Generating ideas and finding inspiration
Students start the year by coming up with ideas for videos, photos, animations, and sound projects. They pull from their own lives and from media they already watch to decide what they want to make.
This is the year media projects start sounding like real choices, not just experiments. Students plan a short video, audio piece, or digital story around an idea they actually care about, then revise it based on feedback. They also start asking why a piece works, looking at how music, images, and pacing shape a viewer's reaction. By spring, students can share a finished media project and explain the choices they made and why.
Students start the year by coming up with ideas for videos, photos, animations, and sound projects. They pull from their own lives and from media they already watch to decide what they want to make.
Students plan out their work and start putting pieces together. They learn how to organize a project, try different tools, and revise their drafts based on what is working and what is not.
Students study videos, ads, and images made by others. They talk about what the maker was trying to say, how it was put together, and whether it works for the audience it was made for.
Students look at how media connects to history, communities, and the times it was made in. They notice how the same story or message can land differently for different audiences.
Students finish their projects, pick which pieces are ready for an audience, and present them. They also use clear criteria to judge their own work and give feedback to classmates.
| Standard | Definition | Code |
|---|---|---|
| Making art from life experience | Students connect what they already know and what they've lived through to the media art they make. Personal experience shapes the choices behind every project. | MA:Cn10.6 |
| Art and the world that made it | Students look at a piece of media art and explain how the time period, culture, or world events behind it shaped what the artist made and why it matters. | MA:Cn11.6 |
| Standard | Definition | Code |
|---|---|---|
| Coming up with ideas for media art | Students brainstorm original ideas for media projects, like a short video, a photo series, or a digital image, and decide how to shape those ideas into something worth making. | MA:Cr1.6 |
| Planning and building media art projects | Students plan and refine a media arts project by making choices about images, sound, and layout that work together to support a clear idea. | MA:Cr2.6 |
| Finishing and polishing your media artwork | Students revisit a media project, make specific changes based on feedback or their own review, and bring it to a finished, presentable state. | MA:Cr3.6 |
| Standard | Definition | Code |
|---|---|---|
| Choosing artwork worth sharing with an audience | Students review a collection of media projects and choose which ones to present, explaining why each piece is worth sharing and how it fits the purpose of the presentation. | MA:Pr4.6 |
| Refine media art before sharing it | Students practice and polish a media arts piece (a short video, a photo series, or a digital design) until it's ready to share with an audience.

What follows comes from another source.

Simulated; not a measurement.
{"formula": "Cs2CaCdBr6", "space_group": "P-3m1", "property": "spin–orbit splittings at the band edges", "method": {"name": "r²SCAN with spin–orbit coupling", "program": "dft", "known_error": "In our tests on 11 semiconductors with no atom heavier than tellurium, r²SCAN's split-off energies were typically 5% under the measured ones (in Carrier and Wei, arXiv:cond-mat/0403409), while its gaps are usually too narrow, and its spin splittings have had only one test against measurement (Sakano et al., arXiv:1205.3005)."}, "notes": ["The bands, and so the gap, were made self-consistent with spin–orbit coupling, with no atom moved.", "The crystal has an inversion, which with time reversal keeps every level twofold, so no band's spins are split.", "The remaining notes are on the crystal's structure and ground state.", "The gap of a halide in r²SCAN+rVV10 is typically 25 to 35% too narrow, by our tests."], "structure": {"cell": {"a": 7.689, "c": 6.783}, "sites": [["Cs", "2d", "1/3", "2/3", 0.2634], ["Ca", "1a", 0, 0, 0], ["Cd", "1b", 0, 0, 0.5], ["Br", "6i", 0.169, 0.831, 0.7413]], "relaxed_in": "r²SCAN+rVV10", "starting_structure": "a calculated one from the Alexandria database"}, "values": {"r²SCAN_gap_without_the_coupling_eV": 3.84, "r²SCAN_gap_with_the_coupling_eV": 3.71, "valence_top_at": "A", "conduction_bottom_at": "Γ", "valence_spin_splitting_meV": 0, "valence_spin_splitting_coefficient_α_eV_Å": 0, "conduction_spin_splitting_meV": 0, "conduction_spin_splitting_coefficient_α_eV_Å": 0}, "ground_state": {"method": "r²SCAN+rVV10", "program": "dft", "energy_above_hull_meV_per_atom": 9, "magnetic_order": "none"}, "notes_on_the_results": {"notes": ["Without the coupling, neither edge is a threefold level that lies clear of the other bands, so no split-off energy is given."]}, "run_times": {"this_property": ["r²SCAN single point, 2 runs (10 atoms): 4 s (36 k-points) and 16 s (150 k-points) on 4 vCPUs.", "r²SCAN single point with band energies, 2 runs (10 atoms, 36 k-points): 10 s (bands at 13 k-points) and 12 s (bands at 39 k-points) on 4 vCPUs (Intel Xeon).", "r²SCAN+SOC single point with band energies (10 atoms, 36 k-points, with a search for the band edges over many further k-points): 19 s on 16 vCPUs (Intel Xeon).", "Together these used 7.9 vCPU-minutes."]}}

The focus is on improving the craft, not just finishing the work. | MA:Pr5.6 |
| Share art that means something | Students choose how to share their media work so the idea or feeling they want to communicate actually comes through to an audience. | MA:Pr6.6 |
| Standard | Definition | Code |
|---|---|---|
| Reading media images critically | Students look closely at a media piece (a photo, video, or website) and explain what choices the creator made and why those choices shape what the audience sees or feels. | MA:Re7.6 |
| Reading meaning in media art | Students explain what a media artist was trying to say and why specific choices, like color, sound, or camera angle, support that meaning. | MA:Re8.6 |
| Judging whether art works and why | Students use a set of criteria, like a checklist or rubric, to judge whether a media arts piece is working and explain why it succeeds or falls short. | MA:Re9.6 |
Media arts covers things students make with cameras, computers, sound, and screens. That includes short videos, podcasts, animations, digital images, and simple web or game projects. Students learn to plan a project, make it, share it, and talk about what works.
Ask students to show what they are making and explain the choices behind it. Watch a short video or listen to a podcast together and talk about what grabbed attention. A phone camera, a free editing app, and a quiet corner are usually enough to practice at home.

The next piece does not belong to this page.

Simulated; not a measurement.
{"formula": "BaCaAl4O8", "space_group": "P-31m", "property": "effective masses", "method": {"name": "r²SCAN without spin–orbit coupling or phonons, as the bare bands' conductivity masses, averaged over each edge's carriers at 300 K", "program": "The DFT code and BoltzTraP2 26.3.1", "known_error": "We have no test on bands as narrow as its holes', whose masses depend strongly on the functional, and whose real carriers often hop as small polarons, while in our tests the electrons' masses of 12 semiconductors were 8% off HSE06's."}, "notes": ["A carrier's mass is the harmonic mean over directions.", "The distance to the next band is the least at one k-point, among the states within 0.1 eV of the edge.", "The remaining notes are on the crystal's structure and ground state.", "The gap in r²SCAN is typically 20 to 30% too narrow, by our tests."], "structure": {"cell": {"a": 5.226, "c": 7.551}, "sites": [["Ba", "1a", 0, 0, 0], ["Ca", "1b", 0, 0, 0.5], ["Al", "4h", "1/3", "2/3", 0.232], ["O", "2c", "1/3", "2/3", 0], ["O", "6k", 0.354, 0, 0.2995]], "relaxed_in": "r²SCAN", "starting_structure": "a calculated one from the Open Quantum Materials Database"}, "values": {"electron_mass_mₑ": 0.42, "electron_density_of_states_mass_mₑ": 0.41, "effective_density_of_conduction_states_at_300_K_per_cm3": 6.6e+18, "conduction_bottom_at": "Γ", "distance_to_the_next_conduction_band_eV": 1.79, "hole_mass_mₑ": 4.4, "hole_masses_by_direction_mₑ": {"in the ab plane": 3.6, "along c": 7.7}, "hole_density_of_states_mass_mₑ": 7.0, "effective_density_of_valence_states_at_300_K_per_cm3": 4.6e+20, "valence_top_at": "Γ", "distance_to_the_next_valence_band_eV": 0.0}, "ground_state": {"method": "r²SCAN", "program": "dft", "energy_above_hull_meV_per_atom": 0, "magnetic_order": "none"}, "notes_on_the_results": {"notes": ["Two bands meet at the valence top."]}, "run_times": {"this_property": ["r²SCAN single point with band energies, 2 runs (14 atoms, 48 k-points): 9 s (bands at 29 k-points) and 11 s (bands at 50 k-points) on 4 vCPUs (AMD EPYC).", "r²SCAN single point with band energies, 3 runs (14 atoms, 48 k-points): from 8 s to 14 s (both of those: bands at 320 k-points) on 16 vCPUs (AMD EPYC), summing to 31 s.", "BoltzTraP2, band interpolation and Boltzmann transport (14 atoms, 5 bands, 183 irreducible k-points): 5 s on 4 vCPUs (AMD EPYC).", "Together these used 9.9 vCPU-minutes."]}}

No. A phone or school laptop with free editing tools handles most sixth grade projects. What matters more is a clear idea, a quiet place to record, and time to revise after watching it back.

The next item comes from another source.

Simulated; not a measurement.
{"formula": "Ba3Rh4Sn16", "space_group": "I4/mmm", "property": "plasma frequency and Fermi velocity", "method": {"name": "r²SCAN", "program": "The DFT code and BoltzTraP2 26.3.1", "known_error": "In our tests on 28 metals, its plasma frequencies missed the measured ones by 13% in the median and were mostly too high, most of all in the magnets Fe and FeSn, at 1.7 and 2.6 times the measured."}, "notes": ["BoltzTraP2 interpolated the bands from 1624 irreducible k-points. The sums over the Fermi surface are at 300 K, without spin–orbit coupling. The plasma frequency is Drude's, unscreened. All electrons are taken to have one mean free path λ, which isn't calculated. Correlations that make electrons heavier are left out.", "The remaining notes are on the crystal's structure and ground state.", "r²SCAN puts grey tin, the reference for Sn, about 0.1 eV per atom too far below white tin, the metal (against the real difference in Mehl et al., arXiv:2010.07168). So a metal's formation energy can be about 0.1 eV too high for each Sn atom, as our fit to measured intermetallics also finds, with a wide scatter. That changes its energy above the hull only where elemental Sn is a competing phase."], "structure": {"cell": {"a": 7.154, "c": 24.516}, "sites": [["Ba", "2a", 0, 0, 0], ["Ba", "4d", 0, 0.5, 0.25], ["Rh", "8g", 0, 0.5, 0.0889], ["Sn", "4e", 0, 0, 0.1976], ["Sn", "4e", 0, 0, 0.3108], ["Sn", "8j", 0.2136, 0.5, 0], ["Sn", "16m", 0.2433, 0.2433, 0.1241]], "relaxed_in": "r²SCAN", "starting_structure": "a guess, made by putting other elements into another crystal's structure, and relaxing or resizing it with learned potentials"}, "values": {"plasma_frequency_eV": 2.9, "rms_fermi_velocity_1e5_m_per_s": 4.34, "resistivity_times_mean_free_path_1e-16_ohm_m2": 28.1, "lowest_plasma_frequency_eV": 2.89, "highest_plasma_frequency_eV": 2.91, "resistivity_times_mean_free_path_along_best_axis_1e-16_ohm_m2": 26.2, "resistivity_times_mean_free_path_along_worst_axis_1e-16_ohm_m2": 29.2}, "ground_state": {"method": "r²SCAN", "program": "dft", "energy_above_hull_meV_per_atom": 44, "magnetic_order": "none"}, "notes_on_the_results": {"notes": ["The plasma frequency is 2.91 eV in the ab plane and 2.89 along c, with a root mean square of 2.90. On their own k-mesh, these sums have 0.47 states per eV and atom at the Fermi level.", "The resistivity times λ is 29.2 × 10⁻¹⁶ Ω m² in the ab plane and 26.2 along c, with a harmonic mean of 28.1."]}, "run_times": {"this_property": ["r²SCAN single point with band energies, 12 runs (23 atoms, 72 k-points): from 20 s (bands at 20 k-points) to 4.5 min (bands at 320 k-points) on 16 vCPUs (Intel Xeon), summing to 30 min.", "BoltzTraP2, band interpolation and Boltzmann transport, 6 runs (23 atoms, 8 bands): from 2 s (20 irreducible k-points) to 16 s (1,624 irreducible k-points) on 4 vCPUs (AMD EPYC), summing to 31 s.", "Together these used 8.0 vCPU-hours."]}}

A common path starts with short, low-stakes projects like a 30 second video or a one-minute podcast, then moves into longer pieces with planning steps such as a script, storyboard, or shot list. Save bigger projects with editing and sound design for later in the year, once students can give and use feedback.
It has a clear message or story, shots and sound that fit the idea, and signs of revision after a first draft. Students should be able to explain why they made each choice and what they would change next time.
Planning before recording and revising after watching the first cut are the two sticking points. Students often want to film once and call it done. Short feedback rounds, with one specific thing to fix each time, build the habit faster than long critiques.
Students look at how ads, films, music videos, and social posts shape how people think and feel. They also notice how their own background shows up in the work they make. Watching one short clip together at home and talking about who made it and why is good practice.
By spring, students should be able to take a project from idea to finished piece with a plan, a draft, feedback, and a revision. They should also be able to point at specific parts of someone else's work and say what is effective and why.
Plenty of strong work happens behind the camera. Students can write scripts, edit, design sound, animate, or narrate a voiceover. Encourage trying different roles across projects so they find where they do their best thinking.